These two are blasts from the past, with Santorum having last won an election in 2000, Huckabee in 2002. The both come from the theocratic wing of the party. Which is not to say they’d call themselves theocrats (although Huckabee is an ordained minister) but rather that their conservatism has more to do with tradition and religion than it does with libertarianism and supply-side economics.

Both are pretty good on the stump, although as a high-church Episcopalian, Santorum’s style speaks to me more than the Baptist cadences of Huckabee’s delivery, smoooooth though he is. Huckabee is better, too, at tapping into that strain of populism that seems to be coursing through the party these days, but neither man is quite good enough to get any serious notice. In the RCP average of polls, Huckabee sits at 2.3%, while Santorum lingers way down at 0.3%. In Iowa, where both men have had better success in the past, they both poll below 2%.

My main question besides why don’t they drop out is where their former supporters are going. Huckabee won the Iowa caucus with 34% of the vote in 2008. In 2012, Santorum squeaked by the eventual nominee, Mitt Romney, by 24.56% to 24.53%. Where’s that vote going? Is it still up for grabs? It seems crazy to think they’ve flocked to the seriously non-religious Donald Trump. Are they voting Carson?

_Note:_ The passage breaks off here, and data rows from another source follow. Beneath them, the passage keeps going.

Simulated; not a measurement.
{"formula": "YPt2Au", "space_group": "I4/mmm", "property": "relaxed structure and formation energy", "method": {"name": "r²SCAN", "program": "our DFT code", "known_error": "On alloys and other crystals with few anions or none in our tests, it missed measured formation enthalpies by 0.05 eV per atom and volumes by 1.5% on average. Its competing phases and elements may have used any of our builds. Put on one zero, their energies agreed within 0.13 meV per atom in nine of ten, but about one magnetic run in fifty ended in another state."}, "notes": ["A learned potential took the relaxation's first steps, and DFT finished it. No distortion of lower symmetry was looked for, except any that an order of spins or orbitals brings, so the crystal may be unstable against one.", "The values with spin–orbit coupling rest on a further run, with no atom moved. All the others leave it out. In our tests on six compounds, our DFT code and VASP differed by 0.01 eV per atom on average in the coupling's effect on the formation energy.", "The hull is built from a list of measured and predicted phases of these elements, in the same method. Most of those were relaxed by a learned potential and then loosely by DFT, which in a few left the potential's cell as it was.", "In our tests the cohesive energies of 22 transition metals missed by 0.4 eV per atom on average, and a compound carries its elements' errors in proportion.", "The states at the Fermi level are averaged over about 0.1 eV.", "The formation energy is relative to hcp Y (ferromagnetic in r²SCAN, unlike the real metal; the moments lower that metal by about 40 meV per Y atom), fcc Pt and fcc Au.", "Our list of phases has no other structure of this formula, so none was compared."], "structure": {"cell": {"a": 4.184, "c": 8.263}, "sites": [["Y", "2a", 0, 0, 0], ["Pt", "4d", 0, 0.5, 0.25], ["Au", "2b", 0, 0, 0.5]], "relaxed_in": "r²SCAN", "before_relaxation": {"source": "a calculated one from the Alexandria database", "space_group": "I4/mmm", "cell": {"a": 4.223, "c": 8.314}, "sites": [["Y", "2a", 0, 0, 0], ["Pt", "4d", 0, 0.5, 0.25], ["Au", "2b", 0, 0, 0.5]]}}, "values": {"formation_energy_eV_per_atom": -0.909, "energy_above_hull_meV_per_atom": 66, "cohesive_energy_eV_per_atom": 5.64, "band_gap_eV": 0.0, "states_at_fermi_level_per_eV_per_atom": 0.3, "unenhanced_sommerfeld_coefficient_mJ_per_K2_per_mol_of_atoms": 0.71, "density_g_per_cm3": 15.52, "volume_Å3_per_atom": 18.09, "magnetic_order": "none", "formation_energy_with_spin_orbit_eV_per_atom": -0.876, "band_gap_with_spin_orbit_eV": 0.0, "states_at_fermi_level_with_spin_orbit_per_eV_per_atom": 0.31, "dimensions_of_bonding": 3, "is_polar": false, "nearest_neighbours_Å": {"Pt–Au": 2.94, "Y–Pt": 2.94}, "neighbours": {"Y": "8 Pt at 2.94 Å and 4 Au at 2.96 Å [cuboctahedron]", "Pt": "4 Y at 2.94 Å, 4 Au at 2.94 Å and 4 Pt at 2.96 Å [cuboctahedron]", "Au": "8 Pt at 2.94 Å and 4 Y at 2.96 Å [cuboctahedron]"}, "lowest_mixture_of_other_formulas": [{"formula": "Y2Pt5Au", "space_group": "Pbam", "share_of_atoms": 0.8, "formation_energy_eV_per_atom": -1.029, "structure_is_from": "Alexandria"}, {"formula": "YAu3", "space_group": "Pmmn", "share_of_atoms": 0.2, "formation_energy_eV_per_atom": -0.759, "structure_is_from": "the Materials Project"}], "energy_above_that_mixture_meV_per_atom": 66}, "notes_on_the_results": {"notes": ["No lower state came from starting with parallel spins."]}, "run_times": {"relaxation_and_ground_state": ["The learned potential PET-MAD, first guess at the structure, which DFT may not use (4 atoms): 7 s on 4 vCPUs (Intel Xeon).", "Our DFT code, r²SCAN single point, 4 runs (4 atoms): from 5 s (432 k-points, light settings) to 8 s (432 k-points, spin-polarised, light settings) on 4 vCPUs (Intel Xeon), summing to 26 s.", "Our DFT code, r²SCAN relaxation (4 atoms, 600 k-points, 4 steps): 8 s on 4 vCPUs (AMD EPYC).", "Our DFT code, r²SCAN relaxation (4 atoms, 3,200 k-points, 5 steps): 11 s on 16 vCPUs (Intel Xeon).", "Our DFT code, r²SCAN single point with band energies (4 atoms, 600 k-points, bands at 278 k-points): 15 s on 4 vCPUs (Intel Xeon).", "Our DFT code, r²SCAN single point with density of states (4 atoms, 2,025 k-points): 15 s on 4 vCPUs (Intel Xeon).", "Our DFT code, r²SCAN+SOC single point with density of states (4 atoms, 2,025 k-points): 13 s on 16 vCPUs (Intel Xeon).", "Together these used 11 vCPU-minutes."]}}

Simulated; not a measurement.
{"material": "amorphous Si₆₅B₃₅ oxide", "nominal_atomic_percent": {"B": 12.39, "O": 64.6, "Si": 23.01}, "how_its_cells_were_made": "The learned potential PET-MAD-S 1.6 cooled 6 melts of about 98 atoms (starting temperature 4400 to 4500 K) at 120 K/ps, with its pressure corrected to DFT's, to 45% of their starting temperature, and then to 300 K in a few ps. VASP, in r²SCAN+rVV10 without spin, then relaxed each glass's atoms and volume at 0 K. Springs kept the hot anions from pairing. So fast a quench leaves more disorder than a real glass has, and the composition may really crystallise or unmix.", "cell": "Number 3 of 6. One cell's values scatter about the glass's.", "atoms_in_the_cell": {"B": 12, "O": 62, "Si": 22}, "structure": {"method": "A learned potential's quench, last relaxed in r²SCAN+rVV10 by our DFT code.", "cubic_cell_side_angstrom": 11.008, "positions_angstrom": {"B": [[9.22, 9.02, 6.57], [6.23, 9.64, 1.14], [9.11, 1.54, 3.0], [7.97, 7.4, 8.0], [8.56, 9.23, 0.44], [0.06, 8.56, 4.78], [6.42, 7.26, 4.71], [1.52, 2.09, 7.37], [3.23, 6.84, 2.43], [10.13, 1.76, 0.79], [10.48, 0.84, 4.99], [5.35, 8.12, 2.8]], "O": [[0.73, 0.66, 4.49], [10.15, 1.8, 2.16], [10.95, 10.42, 9.39], [5.0, 10.49, 9.24], [9.05, 7.83, 7.25], [7.71, 1.73, 6.58], [3.29, 8.73, 10.33], [8.42, 10.11, 6.82], [7.84, 1.89, 2.66], [2.2, 6.42, 3.21], [3.33, 0.53, 1.94], [8.02, 6.22, 8.69], [2.34, 5.44, 5.69], [5.09, 6.1, 7.86], [2.25, 1.27, 6.55], [9.36, 0.97, 4.22], [6.45, 8.06, 3.6], [9.41, 0.79, 0.18], [1.78, 0.43, 10.85], [2.28, 2.73, 1.09], [8.83, 3.9, 7.71], [8.93, 5.03, 2.94], [5.59, 7.61, 5.74], [6.51, 4.12, 3.28], [4.16, 1.5, 10.67], [3.47, 0.07, 4.48], [10.28, 0.93, 6.35], [8.96, 0.87, 8.63], [3.09, 6.84, 1.07], [10.56, 6.79, 1.89], [1.18, 1.66, 8.61], [9.74, 9.12, 1.09], [6.8, 8.09, 7.99], [8.53, 9.67, 10.14], [1.06, 7.75, 5.26], [0.35, 4.35, 1.97], [4.38, 7.2, 3.05], [8.27, 3.85, 5.2], [5.2, 9.08, 1.84], [8.02, 4.01, 10.16], [7.4, 8.93, 1.08], [6.54, 1.71, 9.76], [1.31, 8.72, 1.21], [6.1, 10.87, 0.57], [1.52, 4.6, 10.56], [10.18, 9.15, 5.62], [1.16, 7.15, 10.19], [0.06, 5.58, 4.27], [10.93, 8.86, 3.45], [6.26, 3.88, 6.99], [3.65, 4.01, 7.53], [2.78, 2.28, 3.99], [10.29, 5.31, 9.48], [7.25, 6.18, 4.79], [1.6, 5.65, 8.15], [4.19, 8.52, 7.78], [5.47, 4.08, 9.51], [2.43, 10.33, 8.5], [1.22, 3.36, 6.96], [10.86, 2.64, 0.06], [5.31, 1.8, 3.08], [6.25, 3.12, 0.91]], "Si": [[2.23, 1.06, 4.97], [3.73, 9.5, 8.97], [5.41, 7.57, 7.34], [8.82, 4.85, 9.02], [2.88, 1.31, 0.62], [7.75, 4.84, 4.04], [1.0, 3.61, 0.7], [2.22, 4.62, 7.08], [0.86, 5.68, 9.57], [5.13, 4.5, 7.98], [1.35, 0.2, 9.31], [10.48, 5.43, 2.76], [2.22, 7.87, 0.17], [6.58, 3.24, 10.34], [6.48, 2.72, 2.46], [5.47, 0.61, 10.3], [3.85, 1.19, 3.31], [8.82, 0.66, 7.05], [9.48, 10.95, 9.82], [1.47, 6.3, 4.65], [7.75, 3.35, 6.64], [10.9, 8.37, 1.92]]}}, "density": {"method": "The volume that VASP's r²SCAN+rVV10 gave after the learned potential's quench.", "known_error": "It was 4% from the measured density (root mean square) in 45 oxide glasses and dense films.", "g_per_cm3": 2.17}, "thermal_conductivity": {"method": "Calculated by the harmonic theory of Allen and Feldman, in r²SCAN+rVV10 without spin, by our plane-wave PAW DFT code. That relaxed the cell's atoms again at its volume, to 0.003 eV/Å, and found its force constants by perturbation theory, at 500 eV and Γ. They were interpolated to 4×4×4 wavevectors, with the long-ranged forces of the Born charges. A mode's diffusivity sums its couplings to the others by the heat flux, and we gave that sum's delta function a Gaussian's standard deviation of 1.7 meV, which is four spacings of the lower half of the modes. The modes have Bose–Einstein statistics, and the structure is frozen at every temperature. Anharmonicity, the long free paths of sound waves, any electrons' heat and a film's interfaces are left out.", "known_error": "It usually reads low, and it failed its check on films. For about 55 bulk oxide glasses at room temperature, it gave a median 0.8 of the measured value, and 0.65 to 1.1 for eight in ten. About a quarter of those were measured as diffusivities, which we multiplied by our own heat capacities. For 19 oxide and nitride films the median was 0.8 too, but that range was 0.5 to 1.6, and it predicted the changes between one laboratory's films no better than assuming none. In–Zn and In–Ga–Zn oxides read 0.45 to 0.75, and no oxide of Hf or Zr could be checked. Other temperatures are nearly unchecked, and the cold values can be much lower still, as Si₃N₄'s was at 100 K.", "at_300_k_w_per_m_k": 0.903, "along_x_y_and_z_at_300_k_w_per_m_k": [0.961, 0.763, 0.985], "by_temperature_w_per_m_k": {"100 K": 0.438, "150 K": 0.611, "200 K": 0.738, "250 K": 0.831, "300 K": 0.903, "400 K": 1.0, "500 K": 1.07, "600 K": 1.12}}, "dielectric_response": {"method": "Perturbation theory in r²SCAN+rVV10 by our DFT code, on a shifted 2×2×2 mesh, with the ions' part from the harmonic modes at Γ. One soft mode can dominate that part in a cell.", "known_error": "These weren't themselves checked against measurements. In 356 oxide cells both constants were a median 2% above those of a method in VASP, whose static constant erred by about 25% against measured oxides. That one was 1.6 to 1.8 times too high for five of nine films with much La or Zr, and only 0.4 to 0.6 of the four highest measured constants, those of Nb₂O₅, SrTa₂O₆, LaLuO₃ and a bismuth borate.", "electronic_dielectric_constant": 2.18, "static_dielectric_constant": 3.73, "mean_born_charges_e": {"B": 2.28, "O": -1.59, "Si": 3.25}}, "run_times": ["r²SCAN+rVV10 relaxation, perturbation theory with a field and Allen–Feldman sums in our DFT code (96 atoms): 337 s on 16 vCPUs (AMD EPYC)."]}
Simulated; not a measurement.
{"formula": "Ni4AuGa3", "space_group": "P4/mmm", "property": "optical response and colour of a metal", "method": {"name": "r²SCAN", "program": "dft", "known_error": "In our tests on 21 metals, its reflectance near 633 nm missed the measured one by 4 percentage points in the median, but by 19 to 28 in copper, TiN and AuAl₂, and in an earlier test by 38 in VN."}, "notes": ["The spectrum is that of independent particles, without local fields or spin–orbit coupling. The free electrons' damping isn't calculated, but taken as 0.1 eV. The transitions between bands are smeared by 0.1 eV, and their lifetimes, which would smooth peaks and dips, are left out.", "A reflectance is a flat surface's at normal incidence, and the colour is that of its mirror reflection in daylight. They and ε are means over polarisations. The film is free-standing and has that mean ε, and the sunlight is AM1.5G. The sphere is far smaller than the wavelength, and a value for a range is a mean over photon energy.", "The lowest plasmon is taken as the first energy at which ε₁ rises through zero with an ε₂ under 2, or under 5 if that zero is sharp. The strongest peak of energy loss can lie far higher. Over 8 eV ε₁ often grazes zero, so the plasmon can be many eV wide, and another zero could have counted. Its energy hasn't been tested against measurement."], "structure": {"cell": {"a": 3.942, "c": 6.405}, "sites": [["Ni", "4i", 0, 0.5, 0.2724], ["Au", "1a", 0, 0, 0], ["Ga", "1b", 0, 0, 0.5], ["Ga", "1c", 0.5, 0.5, 0], ["Ga", "1d", 0.5, 0.5, 0.5]], "relaxed_in": "r²SCAN", "starting_structure": "a calculated one from the Alexandria database"}, "values": {"unscreened_plasma_energy_of_free_electrons_eV": 5.3, "least_unscreened_plasma_energy_over_polarisations_eV": 5.24, "polarisation_of_plasmon_and_onset": "none, as they are those of the mean ε", "lowest_plasmon_eV": 15.0, "interband_onset_eV": null, "reflectance_percent": {"450 nm": 44, "550 nm": 49, "633 nm": 55, "650 nm": 56}, "permittivity_at_633_nm": {"ε1": -4.2, "ε2": 13}, "interband_ε2": {"0.5 eV": 71, "0.75 eV": 38, "1 eV": 29, "1.25 eV": 22, "1.5 eV": 17, "2 eV": 13, "3 eV": 8.0, "5 eV": 11}, "plasmonic_quality_−ε1/ε2_at_633_nm": 0.31, "colour_CIELAB": {"L*": 76, "a*": -1, "b*": 6, "C*": 6}, "sunlight_absorbed_by_an_opaque_piece_percent": 39, "daylight_through_a_10_nm_film_percent": 33, "width_of_hyperbolic_range_eV": 0.0, "absorption_of_a_small_sphere_in_water_um2_per_um3": {"400 to 700 nm": 23, "700 to 1350 nm": 6.2}, "mean_interband_ε2_from_800_to_2500_nm": 33}, "ground_state": {"method": "r²SCAN", "program": "dft", "energy_above_hull_meV_per_atom": 56, "magnetic_order": "none"}, "notes_on_the_results": {"notes": ["The free electrons' plasma energy is 5.30 eV (5.3 across c and 5.2 along c). The mean ε₁ first rises through zero at 2.93 eV, but with an ε₂ of 8.3 that is too damped to count as a plasmon. The lowest zero that is sharp, or has little loss, is the plasmon at 15.00 eV.", "Up to 8 eV, the mean ε₂ of the transitions between bands has a local peak of 12 at 4.6 eV. It is already over 1 at 0.3 eV, the lowest energy that is looked at, so no onset is given. A clear window, in which it stays under 1 just above the plasmon, is looked for only where the plasmon lies under 5 eV.", "At 633 nm, by axis, ε is −2.2 + 14i across c and −8.1 + 13i along c. Depending on the polarisation, it reflects 51% across c and 62% along c, a contrast of 11 points.", "Between 0.5 and 5 eV, a small sphere of it in water absorbs with its most prominent peak at 2.92 eV, where its cross-section for each volume is 32 μm² per μm³ and ε is −0.34 + 7.1i for the polarisation that absorbs most. By 5 eV that cross-section has risen further, to 42. The sphere's plasmon needs ε₁ near −3.5 and a small ε₂.", "From 4.96 eV to 5.46 eV, ε₁ is negative for one polarisation and positive for another, and that is the widest of several such stretches. But to count as hyperbolic it has to be larger in size than ε₂ in both, and no such range is 0.05 eV wide. Within that stretch it comes nearest at 5.32 eV, where ε is −0.93 + 9.7i across c and 1.1 + 11i along c."]}, "run_times": {"this_property": ["r²SCAN single point with independent-particle optics (8 atoms, 576 k-points, 121 bands, k·p interpolation between the k-points): 97 s on 4 vCPUs (AMD EPYC)."]}}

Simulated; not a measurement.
{"formula": "Rb4AgAuAs2", "space_group": "C2/m", "property": "Bader charges", "method": {"name": "r²SCAN+rVV10, with Bader's analysis of the density", "program": "our DFT code", "known_error": "In our tests on over 100 crystals, our DFT code's and VASP's mean charges of an element differed by 0.01 e in the median, and by about 0.3 e at most, in perchlorates, where our DFT code's match a calculation with all the electrons."}, "notes": ["A Bader charge is not an oxidation state: in a salt it's usually smaller, and in an alloy it also counts how the atoms share the space.", "Our own script averages the atoms' charges, and gives any maximum of the density on a bond between two like atoms of a non-metal or metalloid to those atoms.", "The values leave out spin–orbit coupling.", "The remaining notes are on the crystal's structure and ground state.", "The gap in r²SCAN+rVV10 is typically 20 to 30% too narrow, by our tests."], "values": {"mean_charges_e": {"Rb": 0.73, "Ag": -0.19, "Au": -0.6, "As": -1.07}, "mean_basin_volumes_Å3": {"Rb": 28.9, "Ag": 29.4, "Au": 33.5, "As": 37.9}}, "structure": {"cell": {"a": 7.908, "b": 10.367, "c": 6.204, "beta": 90.46}, "sites": [["Rb", "8j", 0.1466, 0.3292, 0.7468], ["Ag", "2a", 0, 0, 0], ["Au", "2c", 0, 0, 0.5], ["As", "4i", 0.2512, 0, 0.7492]], "relaxed_in": "r²SCAN+rVV10", "starting_structure": "a calculated one from the Open Quantum Materials Database"}, "ground_state": {"method": "r²SCAN+rVV10", "program": "our DFT code", "energy_above_hull_meV_per_atom": 0, "magnetic_order": "none"}, "run_times": {"this_property": ["Our DFT code, r²SCAN+rVV10 single point with Bader charges (8 atoms, 144 k-points): 23 s on 4 vCPUs (AMD EPYC)."]}}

It’s still early and all that, but it’s not as early as it was. Iowa caucuses in 60 days! I predict both Santorum and Huckabee will stay in until then, but a bad showing there should end if for both of them. Huckabee will go back to selling books and Santorum will go back to, what, collecting sweater vests? Whatever he does. And then the real race for social conservatives’ votes can begin.